## Source text:
+++++
I want to join the Caribbean novelist Maryse Condé along the Niger River in Mali in the late 18th and early 19th centuries. She writes her Segu in quest of her Bambara ancestors, and I am in search of the world known by the ancestors of Suriname slaves, who people my current history book. The men in the wealthy Traoré family of Segu travel widely for war, religion, trade or wives, but I will settle in Segu itself, then at the height of its political power. I will follow the slaves to the fields of millet and cotton. I will walk into the Traoré compound through its sculptured gates and marvel at the storehouses full of crops, gold dust and cowrie shells. Little children will be swirling about, protected by their strings of amulets and cowries. I will accompany the Fa, the head of the Traoré clan, as he walks the busy streets to the king’s court, and, with Condé as my translator, I will marvel at the griots clustering around him, singing his praises and those of his ancestors. Especially, I will note the difference between the revered fetish priests, with their necklaces of horns and teeth and their belts hung with divining rods, and the newly arrived Muslim teachers in their dark robes and shaven heads, enticing the Segu boys to the Quran. In that difference lies Segu’s future, with the triumph through conquest by a purist Muslim preacher (although some converts feel that Allah will forgive them their amulets).
+++++
## What this task involves:
Use the passage about Segu to answer these questions.
(a) Along which river does the narrator want to join Maryse Condé?
(b) What fills the storehouses in the Traoré compound?
(c) What are the newly arrived Muslim teachers wearing?

## Data under study:
+++++
Relaxed structures: Zr4NiGe

Films of Zr4NiGe with (100) faces were cut to different thicknesses. Each has the bulk's composition, and bare surfaces. Indices refer to the conventional cell of the ordered crystal (I422). The in-plane lattice was held at the bulk's, and all atoms relaxed.

Zr4NiGe (I422), relaxed in PBEsol:
{"group": "I422", "cell": {"a": 6.498, "c": 5.29}, "sites": [["Ge", "2b", 0, 0, 0.5], ["Ni", "2a", 0, 0, 0], ["Zr", "8j", 0.1583, 0.3417, 0.75]]}

The (100) surface of Zr4NiGe (I422), 6.5 Å film, relaxed in r2SCAN:
12
Lattice="6.5415 0 0 0 5.401 0 0 0 18.3066" pbc="T T F"
Zr 1.159 1.429 6.714
Zr 5.383 3.972 6.714
Ge 3.271 0 7.409
Ni 3.271 2.7 7.508
Zr 5.47 1.331 8.572
Zr 1.072 4.07 8.572
Zr 2.199 1.369 9.735
Zr 4.342 4.032 9.735
Ni 0 0 10.799
Ge 0 2.7 10.897
Zr 4.43 1.271 11.592
Zr 2.112 4.13 11.592

The (100) surface of Zr4NiGe (I422), 6.5 Å film, relaxed in PBEsol:
12
Lattice="6.4981 0 0 0 5.2897 0 0 0 18.3066" pbc="T T F"
Zr 1.098 1.394 6.761
Zr 5.4 3.896 6.761
Ge 3.249 0 7.389
Ni 3.249 2.645 7.474
Zr 5.422 1.296 8.592
Zr 1.076 3.994 8.592
Zr 2.173 1.349 9.714
Zr 4.325 3.941 9.714
Ni 0 0 10.833
Ge 0 2.645 10.918
Zr 4.347 1.251 11.545
Zr 2.151 4.039 11.545

The (100) surface of Zr4NiGe (I422), 9.7 Å film, relaxed in r2SCAN:
18
Lattice="6.5415 0 0 0 5.401 0 0 0 21.5556" pbc="T T F"
Zr 1.174 1.434 6.644
Zr 5.368 3.967 6.644
Ge 3.271 0 7.43
Ni 3.271 2.7 7.561
Zr 5.509 1.329 8.52
Zr 1.033 4.072 8.52
Zr 2.182 1.325 9.72
Zr 4.36 4.076 9.72
Ni 0 0 10.778
Ge 0 2.7 10.778
Zr 4.36 1.325 11.836
Zr 2.182 4.076 11.836
Zr 1.033 1.329 13.036
Zr 5.509 4.072 13.036
Ni 3.271 2.7 13.995
Ge 3.271 0 14.125
Zr 5.368 1.434 14.911
Zr 1.174 3.967 14.911

The (100) surface of Zr4NiGe (I422), 9.7 Å film, relaxed in PBEsol:
18
Lattice="6.4981 0 0 0 5.2897 0 0 0 21.5556" pbc="T T F"
Zr 1.116 1.405 6.693
Zr 5.382 3.884 6.693
Ge 3.249 0 7.429
Ni 3.249 2.645 7.549
Zr 5.462 1.295 8.55
Zr 1.036 3.995 8.55
Zr 2.189 1.308 9.727
Zr 4.309 3.982 9.727
Ni 0 0 10.778
Ge 0 2.645 10.778
Zr 4.309 1.308 11.828
Zr 2.189 3.982 11.828
Zr 1.036 1.295 13.005
Zr 5.462 3.995 13.005
Ni 3.249 2.645 14.007
Ge 3.249 0 14.127
Zr 5.382 1.405 14.862
Zr 1.116 3.884 14.862

The (100) surface of Zr4NiGe (I422), 13.0 Å film, relaxed in r2SCAN:
24
Lattice="6.5415 0 0 0 5.401 0 0 0 24.8046" pbc="T T F"
Zr 1.17 1.43 6.644
Zr 5.371 3.971 6.644
Ge 3.271 0 7.414
Ni 3.271 2.7 7.538
Zr 5.511 1.326 8.52
Zr 1.03 4.075 8.52
Zr 2.194 1.339 9.701
Zr 4.348 4.062 9.701
Ni 0 0 10.822
Ge 0 2.7 10.771
Zr 4.327 1.329 11.787
Zr 2.214 4.072 11.787
Zr 1.057 1.371 13.018
Zr 5.485 4.03 13.018
Ge 3.271 0 14.034
Ni 3.271 2.7 13.983
Zr 5.465 1.362 15.104
Zr 1.077 4.039 15.104
Zr 2.24 1.374 16.285
Zr 4.301 4.026 16.285
Ni 0 0 17.266
Ge 0 2.7 17.39
Zr 4.441 1.271 18.161
Zr 2.101 4.13 18.161

The (100) surface of Zr4NiGe (I422), 13.0 Å film, relaxed in PBEsol:
24
Lattice="6.4981 0 0 0 5.2897 0 0 0 24.8046" pbc="T T F"
Zr 1.113 1.401 6.705
Zr 5.386 3.889 6.705
Ge 3.249 0 7.425
Ni 3.249 2.645 7.533
Zr 5.465 1.293 8.562
Zr 1.033 3.997 8.562
Zr 2.195 1.313 9.72
Zr 4.303 3.977 9.72
Ni 0 0 10.832
Ge 0 2.645 10.783
Zr 4.284 1.31 11.793
Zr 2.214 3.98 11.793
Zr 1.035 1.335 13.012
Zr 5.463 3.955 13.012
Ge 3.249 0 14.022
Ni 3.249 2.645 13.972
Zr 5.444 1.332 15.084
Zr 1.054 3.958 15.084
Zr 2.216 1.352 16.243
Zr 4.282 3.937 16.243
Ni 0 0 17.271
Ge 0 2.645 17.38
Zr 4.362 1.244 18.1
Zr 2.137 4.046 18.1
+++++
## Exercise output:
(a) The Niger River.
(b) Crops, gold dust and cowrie shells.
(c) Dark robes.